My Cumulus Linux switch is sitting idle with just a few ports active, no routing config, no traffic. When looking at the output of
switchd is using between 15-25% of the CPU. Should I be concerned about routing or switching performance when my network gets loaded with traffic?
Before we start to understand CPU usage, first let's clarify what we can be talking about when describing routing and switching performance.
Performance is a word used for many different types of measurements, including:
Max Traffic Rate (data plane)
- Maximum traffic rate (Mbps or Gbps) in and out between two ports on a switch or router.
- Maximum aggregate traffic rate in and out of all ports on a switch or router simultaneously.
Routing and Switching Table Size (control plane)
- Maximum number of L3 subnet prefixes that can be stored in the routing tables and L3 hardware switching tables.
- Maximum number of L2 MAC entries that can be stored in the switch hardware tables.
Stability under Stress (control and data plane)
- How the switch/router performs and how fast it converges back to a steady state when a large amount of steady state traffic is flowing (data plane) and routing instability is introduced (control plane).
It is important to understand the separation of the control plane from the data plane. The data plane is the place where packets are switched through the box. In all modern routers/switches, this occurs in hardware by the switching ASICs. Nearly all modern switches can switch packets at essentially line rate, and most can switch at maximum rate through all the ports simultaneously.
So, when we look at CPU statistics, we are looking at how the switch is handling control plane activities, not data plane switching.
For the control plane, the primary concerns, as mentioned above, are routing and switching table sizes and stability under stress.
The routing and switching table sizes are limited by the amount of memory in the switching ASICs. For Cumulus Linux boxes, these numbers are shown in the Cumulus Networks hardware guides, which you can find on the hardware compatibility list page.
Stability under stress: The amount of network churn that a box is capable of handling well depends much more on your particular network design than anything else. A solid network design and choice of routing protocols to match your requirements reduces the amount of protocol processing required during a network event, and will increase the stability of your network. All modern switches of the same throughput category use CPUs of essentially the same performance category. Also, Cumulus Linux uses control plane policing and QoS-based buffering to protect the CPU and help ensure that critical control plane traffic is processed during times of network instability.
What Is switchd Doing?
The primary task of
switchd is to watch for L2 and L3 routing changes, update the routing/switching tables if needed, and then update the switching ASICs of any changes. It also updates switching counters from the data stored on the ASICs and does error checking. So it spends idle time doing housekeeping activities.
Linux CPU Usage Basics
CPU measurement is an imprecise science, especially at low CPU usage. Basically it is a measurement of work that is done divided over a time interval and then converted to a percentage. There are several pages on the Web describing how this calculation is done.

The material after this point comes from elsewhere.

According to transition-state theory on rev-vdW-DF2//r2SCAN+rVV10, the reaction Ru(tmm)(CO)3 → C7H5O3Ru* + H* (by C-H scission; Ru(tmm)(CO)3 = tricarbonyl(trimethylenemethane)ruthenium) at a full inhibitor layer of 1-hexyne (bound by BuCCH → C6H9* + ½ H2; 6.3 per nm²) on clean Ru(0001) (1.57 nm² cell, gas at 10 Pa) (remark: not checked against measurements; a structure isn't fully relaxed; from a constrained structure, not a true saddle; with estimated vibrations) has a log k (base 10, k in s⁻¹) for the surface reaction from the adsorbed state at 250 °C of -65.6.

The Linux OS round-robins through all the active processes. When each process wakes up, it looks to see if it has work to do. If it does, it essentially has the CPU for a period of time to process all that work. If it has a lot of work to do, the CPU will run essentially 100% until the work is complete. If a process shows up in
top as 20% usage, that means it ran at about 100% for 1/5 of the time measurement interval. Some of that work is attributable to overhead associated with the wake-up/sleep processing.
switchd has to wake up fairly regularly and run through its maintenance.

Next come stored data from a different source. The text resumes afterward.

triclinic C12H24N2S2 (space group #2) (at 3 GPa) was studied in evGW0@r2SCAN, where its calculated band-gap energy equals 4.42 eV.

Co4Cu3Al (space group Cm) was studied in MACE-MPA-0 (machine-learned potential), where its incompressibility equals 151 GPa.

Within HISS, trigonal Cl1 La1 Ni1 O6 (space group #149) (remark: not the ground state; without LO-TO splitting) is found to have a top zone-centre optical mode of 788 cm-1.

Within LAK, trigonal Ca1 H6 Mg1 Sr1 (space group #156) is found to have a formation enthalpy of -0.50 eV/atom.

Within DD-PBE0, hexachlorobenzene (C6Cl6) (+1% biaxial strain in the (100) plane) is found to have a calculated band-gap energy of 6.14 eV.

trigonal Cd1 Ge2 S2 Te1 (space group #164) was studied in MACE-MPA-0 (machine-learned potential), where its elastic tensor component C44 equals 36.99 GPa, its Poisson's ratio from the Hill-averaged bulk and shear moduli equals 0.309, its polycrystalline longitudinal sound velocity equals 4.253 km s⁻¹, its aggregate shear-wave velocity V_S equals 2.235 km s⁻¹ and its Debye temperature from elastic constants equals 262.4 K.

A-type Eu2O3 was studied in TM, where its calculated band-gap energy equals 0.00 eV. As measured, Eu2O3 (cubic, Ia-3) has a band gap of 4.9 eV (powder, O K-edge XANES and K-alpha XES).

monoclinic Ag7 Ni3 (space group #12) was studied in EAM (force field), where its incompressibility equals 118 GPa.

Within GFN1-xTB (tight binding), monoclinic As2 In3 P1 (space group #6) (Pm order with 50% unlike pairs) is found to have a total energy with respect to the Pm configuration with 44% unlike-atom pairs of -1.386 meV atom⁻¹.

hexagonal Bi2 In1 (space group #191) (+0.8% uniaxial strain along [1-100]) was studied in SCAN (remark: doubtful), where its average Fermi velocity equals 10.63 10⁵ m/s.

hexagonal Al2 N1 Sn1 (space group #194) was studied in SG4, where its volume equals 15.0 Å³/atom.

Within r²SCAN, tetragonal Fe1 Pd1 Sb1 (space group #129) (spins up-down-up-down) is found to have a magnetization M of 0.00 μB per atom.

Within r²SCAN, orthorhombic Co5 Ir1 Sc6 (space group #65) is found to have a DOS near E_F (about ±0.4 eV) of 0.475 states/eV per atom, a spin polarization near the Fermi level of -11.40 % and a max. atomic spin moment m_s of 1.142 μB.

Within LDA, monoclinic Br2 Cl2 In2 Pb1 (space group #12) (+2.4% biaxial strain in the (001) plane, other dimensions held) is found to have a hole conductivity effective mass (directional harmonic mean) of 0.829 mₑ.

cubic In1 O6 Sn2 Ta1 (space group #225) was studied in r²SCAN, where its calculated smallest direct gap equals 2.295 eV.

Within PBEsol, cubic Al1 Au2 Mg1 (space group #225) is found to have an incompressibility of 116 GPa.

hexagonal Ga1 In1 O3 (space group #169) (-3% uniaxial strain along [0001]) was studied in r²SCAN, where its average electron effective mass equals 0.33 mₑ.

monoclinic C10H10Br2O2 (space group #9) was studied in HSE06+D3, where its shortest C–X distance (X in the first shell) equals 1.085 Å and its maximum distance from C to its first-shell neighbors equals 1.505 Å.

Within DD-RSH-CAM, rhombohedral F (space group #166) (at 4 GPa) is found to have a calculated band-gap energy of 12.38 eV.

Within LDA, tetragonal Ag1 As2 Ga3 Te2 (space group #115) (remark: doubtful: it includes the strain energy of another functional's geometry) is found to have a formation enthalpy of -0.23 eV/atom.

triclinic C28H12F4N4O2S2 (space group #2) (at 2 GPa) was studied in HSEsol (remark: doubtful), where its hole conductivity effective mass (directional harmonic mean) equals 1.357 mₑ.

tetragonal Ca1 Cr1 Rh2 (space group #123) (at 9 GPa) was studied in LDA, where its DOS near E_F (about ±0.2 eV) equals 1.151 states/eV per atom, its average Fermi velocity equals 2.507 10⁵ m/s, its max. atomic spin moment m_s equals 0.000 μB and its spin polarization near the Fermi level equals 22.38 %.

Within rev-vdW-DF2, monoclinic Au1 Cl3 (space group #14) is found to have a volume of 26.3 Å³/atom. Measurements on Au1 Cl3 (P21/c) find a volume of 26.81 Å³/atom (diffraction).

austenite (Fe) (-1.5% uniaxial strain along [110]) was studied in HSE06, where its DOS near E_F (about ±0.2 eV) equals 0.480 states/eV per atom, its spin polarization near the Fermi level equals -56.25 % and its max. atomic spin moment m_s equals 2.996 μB. In the lab, unstrained Fe (γ (fcc), Fm-3m) shows an ordered moment of 0.7 μB (for Fe, approximate, metastable γ-Fe at low temperature).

15-25% CPU is the basic overhead of
switchd when "nothing" is happening. If work comes along, then CPU usage will increase for a short amount of time to process that work. The main thing you need to remember is that
switchd can scale to a large amount of changes. A 100% load is much more than 5 times the idle state of 20% load.
If you are looking at
top to watch the CPU, you generally are given statistics per CPU, so theoretically you only need to be concerned when the total activity starts approaching 200% (or 2.0 in the load average at the top). A
switchd usage of 20% is the measurement of the percentage used on only one CPU, not an average of the two.
If you press the 1 key while watching
top it will toggle the top display to show both CPUs on the output. In an idle router, you can see that only one CPU is getting any appreciable activity.
What to Watch for
If the CPU jumps up occasionally to some amount over 50%, but returns back to normal within a few seconds, there is nothing to be concerned about. This just indicates that some work came along and the process took time to handle that work.
However, if the CPU runs hot for a while (steady state), that would indicate that something is changing or unstable in the network, or there is some other cause of a large amount of control plane traffic. At that point, look for those processes that are receiving the most activity and try to determine what network events are creating that activity and fix the root cause, or adjust your network configuration accordingly.
Cumulus Linux 3.0 and later uses
systemd to monitor system health (Cumulus Linux 2.5.2 through 2.5 ESR uses
jdoo), including high CPU. When CPU usage reaches critical levels for a period of time,
systemd will alert you of this condition.